To the land of computer literacy, a high school sophomore shall lead them
When 14-year-old David Watkins starts teaching a children’s computer class at the Sierra Madre Library next month, he will approach his students with a confidence born of experience.
It will be the third class the Pasadena High School sophomore and aspiring computer scientist has taught.
“I thought the teacher would be a real old person, but David was better than an older teacher because he was fun and he taught us very good and was nice,” said 11-year-old Jamey Griffiths, a sixth-grader at Pasadena’s Wilson Middle School. Jamey, along with 11 other 8- to 12-year-olds, spent a month this summer learning computer basics from David in the library’s Walt Wesley Computing Center.
“He wouldn’t get mad or flip his lid at anyone,” recalled Chris Frankowski, 10, a fifth-grader from Monrovia.
“He taught us a lot. I wanted to know about printing out exercises and he did the basics and taught me what I wanted to know,” Chris said.

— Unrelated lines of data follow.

O 11.757 -1.897 -10.236
O 3.862 1.999 -10.246
O 7.798 1.994 -10.166
Ti 9.748 2.007 -10.159
Ti 5.863 -1.93 -10.093
Ti 9.784 -1.912 -10.132
O 5.856 0.034 -10.143
O 9.758 0.036 -10.116
Ti 5.843 1.964 -10.14
Ti 5.858 -5.797 -9.966
O 5.858 -3.872 -10.023
Sr 3.846 -3.825 -8.357
Sr 7.87 -3.849 -8.359
Sr 3.93 -0.005 -8.361
Sr 7.806 0.031 -8.379
Sr 7.785 3.902 -8.372
O 5.856 -5.935 -8.157
O 9.811 -1.962 -8.195
O 5.852 -1.877 -8.161
O 5.809 1.996 -8.206
O 9.77 2.075 -8.216
O 3.894 -3.863 -5.878
O 7.766 -3.909 -5.895
O 3.925 -0.072 -5.878
O 7.849 -0.016 -5.894
O 7.8 3.848 -5.906
Sr 5.872 -5.881 -5.68
Sr 5.85 -1.968 -5.688
Sr 9.759 -1.96 -5.706
Sr 5.852 1.937 -5.711
Sr 9.761 1.954 -5.712
O 3.905 -5.879 -4.004
Ti 3.903 -3.942 -3.965
Ti 7.808 -3.918 -3.964
Ti 7.811 -0.005 -3.974
Ti 7.803 3.886 -3.967
O 5.842 -3.937 -3.879
O 9.744 -3.929 -3.931
O 7.813 -1.971 -3.887
O 1.963 -0.029 -3.925
Ti 3.906 -0.029 -3.949
O 5.874 -0.024 -3.913
O 9.77 -0.024 -3.864
O 3.904 1.924 -3.93
O 7.811 1.93 -3.911
O 3.905 -1.998 -3.8
Sr 5.879 -5.888 -1.96
O 7.772 -3.953 -1.964
Sr 1.965 -1.983 -1.97
Sr 9.734 -1.989 -1.964
O 3.949 0.014 -1.963
Sr 5.818 1.921 -1.977
O 7.801 3.955 -2.02
O 3.894 -4.161 -1.857
Sr 5.874 -1.954 -1.946
O 7.824 0.024 -1.937
Ga 7.809 3.734 -0.184
O 9.748 -3.989 -0.071
O 3.934 -2.015 -0.06
O 1.97 -0.109 -0.085
Ti 7.861 -3.895 -0.025
O 7.794 -1.979 -0.043
Ti 3.844 0.035 -0.024
O 5.856 -0.031 -0.008
Ti 7.779 0.001 -0.019

Sb in place of one Ti atom (O50SbSr20Ti14, charge +1), loosely relaxed in r2SCAN:
85
Lattice="7.8094 3.9047 0 3.9047 -7.8094 0 1.9524 1.9524 -14.0727" pbc="T T T"
O 11.719 -1.937 -14.069
O 9.75 3.906 -14.068
O 5.866 -5.852 -12.125
Sr 7.832 -3.88 -12.101
O 5.86 -1.957 -12.124
O 9.76 -1.952 -12.124
Sr 3.932 -0.021 -12.104
Sr 7.812 0 -12.121
Sr 11.692 0.019 -12.105
O 9.766 1.946 -12.124
O 5.857 1.951 -12.125
Sr 7.792 3.878 -12.105
O 5.862 -3.908 -10.155
O 9.766 -3.905 -10.175
O 3.908 -1.953 -10.175
O 7.813 -1.954 -10.168
O 11.721 -1.954 -10.161
O 5.859 -0.001 -10.169
O 9.768 -0.001 -10.166
O 3.905 1.952 -10.154
O 7.812 1.955 -10.17
O 9.765 3.907 -10.161
Ti 5.862 -5.857 -10.083
Ti 5.865 -1.958 -10.121
Ti 9.772 -1.947 -10.125
Ti 5.854 1.946 -10.124
Ti 9.762 1.958 -10.125
Sr 3.901 -3.896 -8.368
Sr 7.824 -3.89 -8.367
Sr 3.917 -0.015 -8.368
Sr 7.811 0.001 -8.373
Sr 7.804 3.893 -8.374
O 5.859 -5.86 -8.179
O 9.763 -1.958 -8.185
O 5.855 -1.945 -8.182
O 9.769 1.946 -8.184
O 5.866 1.957 -8.184
O 3.899 -3.902 -5.891
O 7.801 -3.914 -5.892
O 3.905 0.002 -5.892
O 7.815 -0.012 -5.893
O 7.809 3.904 -5.899
Sr 5.865 -5.852 -5.703
Sr 5.858 -1.955 -5.702
Sr 9.752 -1.942 -5.708
Sr 5.845 1.934 -5.708
Sr 9.767 1.941 -5.707
Ti 7.816 -3.902 -3.952
Ti 3.898 -0.01 -3.952
Ti 7.803 0.003 -3.954
Ti 7.809 3.901 -3.996
O 3.903 -5.864 -3.913
Ti 3.908 -3.915 -3.95
O 5.856 -3.911 -3.907
O 9.763 -3.908 -3.921
O 3.9 -1.955 -3.908
O 7.81 -1.954 -3.906
O 1.948 -0.001 -3.911
O 5.855 -0.001 -3.908
O 9.76 -0.003 -3.9
O 3.902 1.95 -3.901
O 7.806 1.953 -3.921
Sr 5.879 -5.831 -1.972
O 3.904 -3.902 -1.951
O 7.812 -3.909 -1.95
Sr 1.976 -1.979 -1.972
Sr 5.86 -1.957 -1.955
Sr 9.734 -1.933 -1.971
O 3.908 -0.004 -1.951
O 7.808 0.001 -1.95
Sr 5.839 1.922 -1.974
O 7.802 3.896 -1.952
O 3.921 -5.864 -0.01
O 1.954 -3.906 -0.001
Ti 3.899 -3.873 -0.001
O 5.87 -3.902 -0.002
Ti 7.778 -3.917 -0.001
O 3.908 -1.966 -0.001
O 7.81 -1.942 -0.003
O 1.949 -0.022 -0.011
Ti 3.939 0.009 0
O 5.847 -0.007 0
Ti 7.817 -0.036 -0.001
O 3.904 1.95 -0.002
Sb 7.81 3.902 0

Sb in place of one Ti atom (O50SbSr20Ti14, charge -1), loosely relaxed in r2SCAN:
85
Lattice="7.8094 3.9047 0 3.9047 -7.8094 0 1.9524 1.9524 -14.0727" pbc="T T T"
Ti 9.761 1.997 -14.067
Sb 5.836 -5.781 -14.018
O 7.814 -1.914 -14.015
O 5.962 0.045 -14.023
O 9.79 0.036 -14.001
O 7.826 1.977 -14.045
Sr 7.888 -3.846 -12.105
O 5.808 -2.032 -12.137
O 9.823 -2.007 -12.118
Sr 3.957 -0.025 -12.121
Sr 7.815 0.026 -12.142
Sr 11.627 0.072 -12.095
O 5.848 2.009 -12.097
O 9.804 2.023 -12.09
Sr 7.786 3.854 -12.111
O 1.963 1.487 -11.843
O 5.872 -3.937 -10.21
Ti 5.864 -1.981 -10.152
O 7.809 -1.976 -10.217
O 5.868 -0.019 -10.206
O 9.768 -0.03 -10.221
O 7.821 1.942 -10.17
Ti 5.859 -5.87 -10.063
O 9.767 -3.914 -10.132
O 3.914 -1.984 -10.137
O 11.704 -1.956 -10.075
Ti 9.782 -1.942 -10.114
O 3.931 1.949 -10.086
Ti 5.854 1.949 -10.123
Ti 9.76 1.977 -10.054
O 9.771 3.824 -9.855
Sr 7.804 -3.906 -8.357
Sr 7.815 -0.012 -8.376
Sr 3.913 -3.914 -8.347
Sr 3.962 0.016 -8.348
Sr 7.776 3.907 -8.325
O 5.886 -1.977 -8.201
O 9.705 -1.95 -8.173
O 5.916 1.921 -8.166
O 5.868 -5.825 -8.087
O 9.755 1.755 -8.13
O 3.862 -3.91 -5.914
O 7.845 -3.897 -5.905
O 7.807 -0.005 -5.909
O 3.932 0.081 -5.923
O 7.777 3.937 -5.872
Sr 5.852 -5.836 -5.687
Sr 5.869 -1.943 -5.721
Sr 9.763 -1.924 -5.693
Sr 9.743 1.939 -5.696
Sr 5.848 1.977 -5.696
O 5.847 -3.881 -3.991
O 3.899 -1.9 -4.04
O 7.807 -1.937 -3.952
Ti 3.904 0.009 -3.969
Ti 7.801 0.02 -3.952
O 3.895 -5.827 -3.857
Ti 3.909 -3.869 -3.932
Ti 7.805 -3.881 -3.943
O 9.757 -3.879 -3.865
O 1.958 0.028 -3.939
O 5.862 0.016 -3.939
O 9.753 0.021 -3.909
O 3.91 1.982 -3.9
O 7.8 1.958 -3.931
Ti 7.807 3.931 -3.917
Sr 5.9 -5.805 -1.998
O 7.675 -3.838 -1.99
O 3.932 -3.643 -2.042
Sr 1.954 -1.934 -1.957
Sr 9.697 -1.909 -1.968
O 3.949 -0.004 -1.989
O 7.796 -0.046 -1.971
Sr 5.841 1.944 -1.952
O 7.868 3.857 -1.989
Sr 5.853 -1.912 -1.933
O 3.929 -5.633 -0.451
O 9.646 -3.967 -0.222
O 2.04 -0.144 -0.059
O 7.748 1.944 -0.094
O 7.744 -5.851 -0.036
Ti 7.78 -3.876 -0.002
O 1.949 -3.802 -0.023
Ti 3.906 -3.846 -0.014
Ti 3.918 0.017 -0.012

In in place of one Ti atom (InO50Sr20Ti14, charge -1), relaxed in r2SCAN:
85
Lattice="7.8094 3.9047 0 3.9047 -7.8094 0 1.9524 1.9524 -14.0727" pbc="T T T"
Ti 5.858 -1.951 -14.067
Ti 9.763 -1.95 -14.068
Ti 5.857 1.952 -14.068
Ti 9.761 1.954 -14.068
O 5.858 -5.863 -12.219
Sr 7.816 -3.89 -12.139
O 9.722 -1.966 -12.146
O 5.847 -1.908 -12.147
Sr 3.918 -0.005 -12.135
Sr 7.811 0.002 -12.131
Sr 11.703 0.008 -12.135
O 9.776 1.918 -12.145
O 5.897 1.966 -12.146
Sr 7.805 3.896 -12.138
O 9.76 -3.905 -10.166
O 5.876 -3.787 -10.177
O 3.907 -1.95 -10.168
O 7.796 -1.929 -10.175
O 11.599 -1.934 -10.173
O 5.883 0.016 -10.173
O 9.744 -0.015 -10.173
O 4.023 1.93 -10.167
O 7.828 1.932 -10.176
O 9.747 3.79 -10.162
In 5.858 -5.855 -10.103
Ti 9.737 -1.958 -10.109
Ti 5.855 -1.924 -10.11
Ti 9.768 1.929 -10.108
Ti 5.886 1.961 -10.111
Sr 3.913 -3.908 -8.362
Sr 7.799 -3.905 -8.361
Sr 3.906 0.003 -8.364
Sr 7.81 0.003 -8.366
Sr 7.817 3.907 -8.363
O 9.707 -1.967 -8.155
O 5.845 -1.893 -8.156
O 9.776 1.89 -8.154
O 5.916 1.971 -8.155
O 5.857 -5.849 -7.986
O 3.883 -3.884 -5.891
O 7.827 -3.889 -5.891
O 3.924 -0.015 -5.891
O 7.81 -0.005 -5.89
O 7.791 3.887 -5.893
Sr 9.753 -1.953 -5.689
Sr 5.854 -1.95 -5.692
Sr 9.764 1.945 -5.689
Sr 5.863 1.952 -5.689
Sr 5.856 -5.854 -5.646
O 3.895 -5.857 -3.915
Ti 3.899 -3.904 -3.935
O 5.853 -3.898 -3.915
Ti 7.809 -3.904 -3.935
O 9.758 -3.906 -3.901
O 3.902 -1.95 -3.904
O 7.81 -1.954 -3.91
O 1.952 -0.008 -3.914
Ti 3.905 -0.004 -3.935
O 5.859 -0.005 -3.91
Ti 7.807 -0.002 -3.933
O 9.758 0.002 -3.911
O 7.804 1.948 -3.908
O 3.91 1.952 -3.918
Ti 7.804 3.9 -3.939
O 3.896 -3.895 -1.973
O 7.792 -3.911 -1.972
O 3.918 0.011 -1.972
O 7.816 -0.015 -1.971
O 7.812 3.906 -1.982
Sr 5.86 -5.853 -1.927
Sr 1.955 -1.954 -1.929
Sr 5.857 -1.954 -1.925
Sr 9.758 -1.949 -1.929
Sr 5.854 1.948 -1.929
O 3.902 -5.848 -0.035
O 5.848 -3.908 -0.03
O 9.753 -3.908 -0.038
O 7.812 -1.96 -0.026
O 3.902 -1.943 -0.032
Ti 0.001 0.001 -0.011
O 1.962 0.006 -0.037
O 5.866 0.004 -0.028
O 9.762 0 -0.02
O 7.814 1.944 -0.04
O 3.905 1.953 -0.022

In in place of one Ti atom (InO50Sr20Ti14, charge +1), loosely relaxed in r2SCAN:
85
Lattice="7.8094 3.9047 0 3.9047 -7.8094 0 1.9524 1.9524 -14.0727" pbc="T T T"
O 7.713 -2.269 -14.06
O 9.569 -0.071 -14.056
O 5.944 3.89 -14.062
O 5.86 -4.468 -12.763
O 5.828 -5.825 -12.05
Sr 8.031 -3.852 -12.053
O 9.764 -1.944 -12.104
O 5.841 -1.836 -12.123
Sr 3.923 0.016 -12.115
Sr 7.793 0.031 -12.107
Sr 11.491 0.036 -12.066
O 5.879 1.914 -12.131
O 9.765 1.942 -12.128
Sr 7.793 3.892 -12.137
O 9.755 3.977 -10.271
O 9.794 -3.889 -10.161
Ti 5.866 -1.952 -10.157
O 3.897 -1.923 -10.176
O 7.807 -1.946 -10.171
O 7.815 1.981 -10.175
O 5.854 -3.89 -10.085
Ti 9.78 -1.928 -10.106
O 11.709 -1.904 -10.088
O 5.862 0.025 -10.145
O 9.735 0.031 -10.128
Ti 5.855 1.946 -10.104
O 3.91 1.984 -10.126
Ti 9.748 2 -10.144
Ti 5.857 -5.81 -9.98
Sr 7.84 -3.851 -8.37
Sr 3.873 -3.819 -8.37
Sr 3.933 -0.019 -8.372
Sr 7.796 0.007 -8.38
Sr 7.797 3.89 -8.381
O 5.853 -1.904 -8.188
O 9.715 -1.949 -8.171
O 5.883 1.967 -8.18
O 9.774 2.051 -8.21
O 5.864 -5.894 -8.124
O 7.789 -3.919 -5.927
O 3.874 -3.756 -5.93
O 3.935 -0.024 -5.904
O 7.836 0.073 -5.902
O 7.788 3.818 -5.947
Sr 5.904 -5.864 -5.708
Sr 5.838 -1.948 -5.724
Sr 9.729 -1.931 -5.735
Sr 5.864 1.95 -5.72
Sr 9.759 1.961 -5.728
O 3.896 -5.823 -4.173
Ti 3.908 -3.934 -4.004
O 5.841 -3.905 -3.961
Ti 7.812 -3.899 -4
O 9.741 -3.904 -3.952
O 7.806 -1.949 -3.978
O 1.962 -0.009 -3.964
Ti 3.905 -0.023 -3.969
Ti 7.807 0.016 -3.973
Ti 7.806 3.914 -4.025
O 5.873 0.01 -3.941
O 9.76 0.021 -3.916
O 3.906 1.956 -3.934
O 3.912 -1.952 -3.839
O 7.801 1.977 -3.808
O 11.72 -3.519 -2.144
Sr 5.932 -5.824 -2.044
O 7.721 -3.899 -1.988
Sr 2.008 -1.999 -2.015
Sr 5.868 -1.938 -2.002
Sr 9.678 -1.944 -2.046
O 7.818 -0.104 -1.975
O 3.972 0.039 -1.985
Sr 5.8 1.904 -1.999
O 3.896 -4.102 -1.942
In 7.812 3.834 -0.189
O 9.656 -3.875 -0.087
O 3.936 -1.998 -0.115
O 2.065 0.007 -0.062
O 7.978 1.803 -0.081
Ti 7.787 -3.9 -0.039
Ti 3.905 -3.793 -0.002
O 9.834 -0.329 -0.004
Ti 7.792 -0.055 -0.034
O 5.89 0.009 -0.009
Ti 3.914 0.072 -0.026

David got his first teaching experience last year, when his high-school computer teacher heard that Field Elementary School in Pasadena was looking for a freshman to teach basic computer skills to fifth-graders. She recommended David and he got the job.
“It was the first time we had a freshman with the knowledge” the school required of a student teacher, said Field Principal Donald Glenn. “He developed a great rapport with the kids.’
And when the library, where his mother, Donna, heads the children’s section, started looking for a student to teach its first structured children’s computer class, David was an obvious choice.
“He’s not a prodigy,” Donna Watkins said. “He’s a B-average student and has to work hard for grades. But he’s found something he really likes to do.”
David started using a computer at age 10, when his family got one at home. He took to it quickly, teaching himself. In the eighth grade at Eliot Junior High School, he enrolled in his first computer course.
In addition to teaching the library class this summer, he worked as a data-entry clerk at American Pacific Securities Corp., a Pasadena brokerage firm where his father, Dennis, is a vice president.
Mary Williams, literacy coordinator for the Wesley Computing Center, said she knows of no other library in the area that offers computer classes.
“We don’t have organized instructional computer classes for our libraries,” said Margaret Ong, chief of public services for the Los Angeles County Public Library, adding that some branches have a few public-access computers and that patrons at those branches are given only minimal instruction by library staff.
Williams described David’s course as “very successful and great for the kids.”
She said that the library, which already offered adult computer classes, had received many requests for a beginner’s class for children. David taught under the city’s Recreation Department and received $12 of the $15 each student paid to take the course. The rest went to the city, Williams said.
Armed with an outline of what he thought the ungraded introductory course should include, David guided his charges--equally divided between girls and boys--through the ins and outs of software compatible with both the library’s Apple II+ and his own Apple II-E.
Using educational software which included mathematics, reading and typing games, David said he achieved his goals for the course, which familiarized the children with computer terminology and components and showed them how to use various programs and print out data.
Students got immediate after-class practice on the library’s Apple computers--all donated to the library or acquired with state funds.
“They picked it up really fast and it became a lot of fun,” David said, adding that he kept the upper age limit at 12 to ensure his authority.
At first, he said, class members, which met in 1 1/2-hour sessions once a week in the morning or early evening, were quiet and somewhat intimidated by the cold blank screen--until they saw what happened when they made it come to life themselves.
Most students wanted to master math skills, and many found it beneficial to tackle numerical problems in game form, a practice that also helped them with their homework.
Some, like 9-year-old Cynthia Shewmake, a fourth-grader at Holly Avenue Elementary School in Arcadia, decided as a result of the class to ask their parents for home computers.
“We have one computer in our whole school and you don’t get to use it much,” Cynthia explained, echoing a common complaint about school computer shortages and the subsequent lack of hands-on experience.
Next month, David will teach another monthlong children’s class at the library and may offer a slightly more advanced class at a later date. He says he’s committed to teaching the youngsters because “they’ll need it in the future pretty soon.”
But for now, he can be satisfied that his small alumni are learning to walk before they run.
Like 8-year-old John Tuttle. “I learned not to break the disk, to turn the computer on and off without breaking it,” he said.